The intricacies of Toby's escape and the many almost Roald Dahl-ish baddies (Joe Mitch and his men have nothing on the farmers Boggus, Bunce and Bean from The Fantastic Mr Fox, characters who still creep me out to this day) who chase him with the hopes of winning the million dollar reward for his capture drive the plot while Toby's reminiscences and thoughts create welcome pauses. Timothée de Fombelle clearly has an intimate knowledge of trees and this gives his writing an intense sense of immediacy and his descriptions a vivid reality. I felt like I was walking along a branch or grinding a leaf to make leaf flower right along with Toby and the other characters. De Fombelle's imaginative uses for the various attributes of the tree by its miniscule inhabitants was also a constant source of wonder for me. I found myself looking at the liquid amber tree in my yard differently as I read this book, trying to envision little humans living in its bark and branches. François Place's illustrations are perfectly suited to the complexities of the plot and ably give shape to Joe Mitch and the other antagonists in the book, so much so that I was reminded of the work of Quentin Blake, Roald Dahl's illustrator.

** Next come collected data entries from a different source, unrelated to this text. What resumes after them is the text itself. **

Computed values

SOGGA run on B₂S₂O₉ (C2, No. 5), freestanding sheet, 1-layer finished: conduction band minimum below the vacuum level = 2.07 eV
r²SCAN run on Hf2Ti7MnNb2N12 (Cm), close pair finished: D(E) averaged from about 0.4 eV below to about 0.4 eV above E_F = 0.390 states/eV per atom, degree of spin polarisation around E_F = -1.38 %, total magnetic moment per cell = 8.544 μB, largest local magnetic moment (spin contribution) = 3.965 μB
GGA-PBEsol run on monoclinic zinc diarsenide, lead replacing zinc (Pb_Zn) (site 2 of 2), 1 in every 8 substituted finished: substitutional energy = 1.47 eV
DFT-LDA run on KCN (potassium cyanide) (Cc, No. 9), (010) surface plane, 4.4 Å thick layer (remark: doubtful: it includes the strain energy of another functional's geometry) finished: surface energy per unit area = 0.25 J m⁻²
HISS run on Ag₂FeLa₅ (Pbam, No. 55), (100) surface plane, 9.1 Å thick layer finished: work function Φ = 2.78 eV
HSE run on SnAu₂Ba (P6₃/mmc, No. 194), germanium replacing tin (Ge_Sn), 1 in every 8 substituted finished: D(E) averaged from about 0.4 eV below to about 0.4 eV above E_F = 0.382 states/eV per atom
HSE run on Na₂CsH₂F (Immm, No. 71), neutral vacant hydrogen site (Vac_H), 30-atom cell, chemical potentials of the pure elements (remark: doubtful: it includes the strain energy of another functional's geometry) finished: formation energy = 1.10 eV
r²SCAN run on CuAu₄ (I4/mmm, No. 139), (101) surface plane, 11.3 Å thick layer finished: surface energy per unit area = 1.18 J m⁻² [experimental value: Cu0.2Au0.8 (alloy): mean surface energy = 1.14 J/m² (1123 K)]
DFT results

We ran optB88-vdW+U on CoIr₃Sb₄TeSe₃ (space group R3) (remark: doubtful: it includes the strain energy of another functional's geometry) and found that its E_mix (ref. Ir₄Sb₄TeSe₃ and Co₄Sb₄TeSe₃, both R3) is 13.57 meV atom⁻¹.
Simulation summary

[MACE-MPA-0 (machine-learned potential)] ZrCoP2 [P4/nmm, No. 129], +2% [001] uniaxial strain (remark: without LO-TO splitting): maximum zone-center phonon frequency (no LO-TO splitting) = 360 1/cm
[SevenNet-0 (machine-learned potential)] Cu3InO2 [Cmce, No. 64] (remark: without LO-TO splitting): maximum zone-center phonon frequency (no LO-TO splitting) = 634 1/cm
[DFT (PBE)] MnP-type NiSi [Pnma], +2.4% uniaxial strain along [001], other dimensions held (remark: without LO-TO splitting): maximum zone-center phonon frequency (no LO-TO splitting) = 387 1/cm; vs experiment: NiSi (Pnma): highest zone-centre phonon = 398 cm⁻¹ (film, Raman scattering at room temperature)
[MACE-MPA-0 (machine-learned potential)] merenskyite (palladium ditelluride), (0001) biaxial strain, ε = -2% (remark: without LO-TO splitting): maximum zone-center phonon frequency (no LO-TO splitting) = 159 1/cm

First-principles data

| crystal | space group | theory | remark | energy relative to the composition-weighted average of NaGaTe2 and KGaTe2 in their R-3m forms [meV/atom] |
|---|---|---|---|---|
| KNa2Ga3Te6 | C2/m | DFT (LDA) | doubtful: it includes the strain energy of another functional's geometry | 6.235 |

Calculated properties

With r2SCAN, we obtain for Ni3ZnGa3 in R-3m a mean Bader basin volume (Ni) of 12.7 Å³, a mean Bader basin volume (Zn) of 12.6 Å³ and a mean Bader basin volume (Ga) of 13.8 Å³.
With r2SCAN, we obtain for Ni5GaP2 in Immm a mean Bader basin volume (Ni) of 10.8 Å³, a mean Bader basin volume (Ga) of 13.0 Å³ and a mean Bader basin volume (P) of 13.5 Å³.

cupromolybdite (Cu3Mo2O9) by r2SCAN => mass loss as O2 in the first decomposition step 3.0 %
calcium titanium trioxide (R-3, rhombohedral) by r2SCAN+U => mass loss as O2 in the first decomposition step 5.9 %
Ag2ZnSiO4 (Pc, monoclinic) by HSE06 => mass loss as O2 in the first decomposition step 4.3 %
Pb5HfTi4O15 (Cm, monoclinic) by r2SCAN+U => mass loss as O2 in the first decomposition step 1.2 %
Ca2TiWO6 (P21/c) by r2SCAN+U => mass loss as O2 in the first decomposition step 3.9 %
BT2 (Pnma, orthorhombic) by r2SCAN+U => mass loss as O2 in the first decomposition step 2.0 %
LiHgAsO4 (I-4, tetragonal) by r2SCAN => mass loss as O2 in the first decomposition step 2.3 %
BaRu2O8 (C2/m, monoclinic) by r2SCAN => mass loss as O2 in the first decomposition step 6.8 %
ScSnO2 (R-3m, rhombohedral) by r2SCAN => mass loss as O2 in the first decomposition step 4.1 %
CaPbTi2O6 (Amm2, orthorhombic) by r2SCAN+U => mass loss as O2 in the first decomposition step 3.6 %
Sr2MnGaO5 (Ima2) by r2SCAN => mass loss as O2 in the first decomposition step 3.4 %
NaYIrO4 (Amm2, orthorhombic) by r2SCAN => mass loss as O2 in the first decomposition step 5.1 %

DFT results

According to HLE16, a substitutional Bi impurity at the W site in strontium tungsten oxide [C2/c, no. 15] (on 1 of 4 sublattice sites) has a theoretical largest spacing between adjacent energy levels near the Fermi level of 1.978 eV and a theoretical HOMO-LUMO energy gap ΔE<sub>HL</sub> of 0.000 eV. At the PBEsol level, a K<sub>2</sub>NaCdF<sub>6</sub>(100) slab [I4/m, no. 87] (6.0 Å thin film) shows an E<sub>vac</sub> − E<sub>F</sub> of 7.59 eV.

Within PBEsol+D3(BJ), substitutional I on the Br site (I<sub>Br</sub>) in a sheet of AuBr (on 1 of 18 sublattice sites) (remark: doubtful) is found to have a valence band maximum below the vacuum level of 5.24 eV.
Within GGA-PBE, ordered ScAl<sub>0.5</sub>Ga<sub>0.5</sub>O<sub>3</sub> (Cm) (remark: doubtful) is found to have a hole eff. mass (directional harmonic avg.) of 2.323 m0.
Within DFT-LDA, MnNiP (P-62m) (remark: doubtful: the average over energy may be far from the value at the Fermi level itself, and can even change the other way) is found to have a spin polarization P close to the Fermi level of -43.27 %.
the ordered ZnS<sub>0.5</sub>Se<sub>0.5</sub> (11-20) surface (P3m1) (3.9 Å thick layer) was studied in PBE+D3(BJ) (remark: doubtful: it includes the strain energy of another functional's geometry), where its surface energy equals 0.53 J/m².
Within optB88-vdW, Li<sub>2</sub>HfN<sub>2</sub> (P-3m1) is found to have a calculated band gap E<sub>g</sub> of 1.91 eV.
Within GGA-PBE, a slab model of the (001) surface of InI (≈12 Å thick, In → Tl substitution at the outermost In sites) is found to have a conduction band minimum below the vacuum level of 3.43 eV.
Within GGA-PBE, MnFe<sub>2</sub>Co (Imma) (remark: doubtful: it includes the strain energy of another functional's geometry) is found to have a formation energy per atom of 0.03 eV/atom.
Within r2SCAN meta-GGA, substitutional Cd on the Al site (Cd<sub>Al</sub>) in Ta<sub>3</sub>AlC<sub>2</sub> MAX phase (16.7% Cd substitution) (remark: doubtful) is found to have an electronic DOS in a window of about ±0.4 eV centered on the Fermi energy of 0.217 states/eV per atom.
the In<sub>2</sub>GaPAs<sub>2</sub> (11-20) surface (P3m1) (6.3 Å thick layer) was studied in r2SCAN meta-GGA, where its conduction band minimum below the vacuum level equals 4.50 eV.
ordered BeSe<sub>0.5</sub>S<sub>0.5</sub> (P-4m2) was studied in GGA-PBEsol (remark: doubtful: it includes the strain energy of another functional's geometry), where its mixing energy relative to BeSe and BeS in the F-43m structure equals 14.62 meV atom⁻¹.
As measured, Ta2O5 (phase not stated) has an electron affinity of 3.3 eV. the Ta<sub>2</sub>O<sub>5</sub> (110) surface (Cmmm) (11.1 Å thick layer) was studied in GGA-PBEsol, where its conduction band minimum below the vacuum level equals 4.21 eV.
Within LAK, LaSi (Cmcm) is found to have an electronic DOS in a window of about ±0.4 eV centered on the Fermi energy of 0.638 states/eV per atom.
First-principles data

Task: estimate the PBE result for LaCoAl$_{4}$ (Pmma).
Answer: largest spin moment on one atom 0.000 μB

Task: estimate the PBE result for Ti2Cr3AuGa3 (P63/mcm).
Answer: largest spin moment on one atom 2.900 μB

Q: What does PBEsol give for weberite-type Na$_{2}$NiAlF$_{7}$ (+2.4% [100]/[001] shear strain)?
A: The largest spin moment on one atom is 1.648 μB, the energy relative to the unstrained cell is 0.676 meV/atom and the shear stress is 0.739 GPa.
In experiments on unstrained Na2NiAlF7 (phase not stated), the ordered moment is 1.1 μB (for Ni, 4.2 K, neutron diffraction).

Task: estimate the PBE result for KFeTe2 (C2/c).
Answer: largest spin moment on one atom 2.888 μB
formula; symmetry; system; functional; result
SrF2; -; (111) film, about 10 Å thick, with Cl for the outermost F; DFT-HSE06; calculated bandgap 6.79 eV
VCoSi; Pnma; (100) surface, 5.9 Å film; DFT-PBEsol; surface energy σ 3.42 J m⁻²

While Toby's character experiences growth over the course of the novel, his overall drive to rescue his parents and ensure their survival is what shapes his personality. However, there is one scene in the book that reminded me very much of William Steig's Newbery winning masterpiece, Abel's Island. At one point in their stories, both Toby and Abel find themselves snowed in. Stranded and completely alone, the characters turn to creation and expression through art as a means of keeping their sanity and communicating, even if they are not communicating directly with another being. As Steig said in his 1970 Caldecott acceptance speech when he won for his poignant book Sylvester and the Magic Pebble,

Art, including juvenile literature, has the power to make any spot on earth the living center of the universe, and unlike science, which often gives us the illusion of understanding things we really do not understand, it helps us to know life in a way that still keeps before us the mystery of things. It enhances the sense of wonder. And wonder is respect for life. Art also stimulates the adventurousness and the playfulness that keep us moving in a lively way and that lead us to useful discovery.

With his marvelous new book, Timothée de Fombelle does exactly this. He makes a tree the living center of the universe for the reader and, through his magnificent writing, enhances a sense of wonder. With his subdued environmental themes, as well as the portrayal of nurturing, empathetic relationships among characters, he encourages a respect for life. As Toby thinks to himself on day three of being snowed in (for what turns out to be over 120 days) while he is going over his provisions and figuring out how he will survive, "What was he missing? What keeps us alive more than anything else? Other people. This was the conclusion he reached. Other people."

This book is not to be missed, for all readers - child and adult, fantasy and reality lovers. It would make a wonderful read aloud as de Fombelle's language is frequently beautiful even though the events of the plot can be harsh at times. Interestingly enough, I finished reading another book by a French author the same week I finished Toby Alone. Muriel Barbery's The Elegance of the Hedgehog, although it is not a fantasy and has no environmental themes, does manage to examine the complexities of human nature while exploring the wonders and riches that art, in any form - literature, painting, sculpture, film, food - bring to the human existence and life in general. I may be grasping at straws to link these two, but I did feel that both books brought important ideas and images to the forefront of my mind in ways that other books have not.

For those of you who purchase this book in hardcover, a real treat is in store. The dust jacket unfolds and expands to reveal a beautiful map of the tree! And, for those of you who read or listen to the book, another, even better treat awaits you... The sequel, Toby and the Secrets of the Tree, is due out in August of 2010.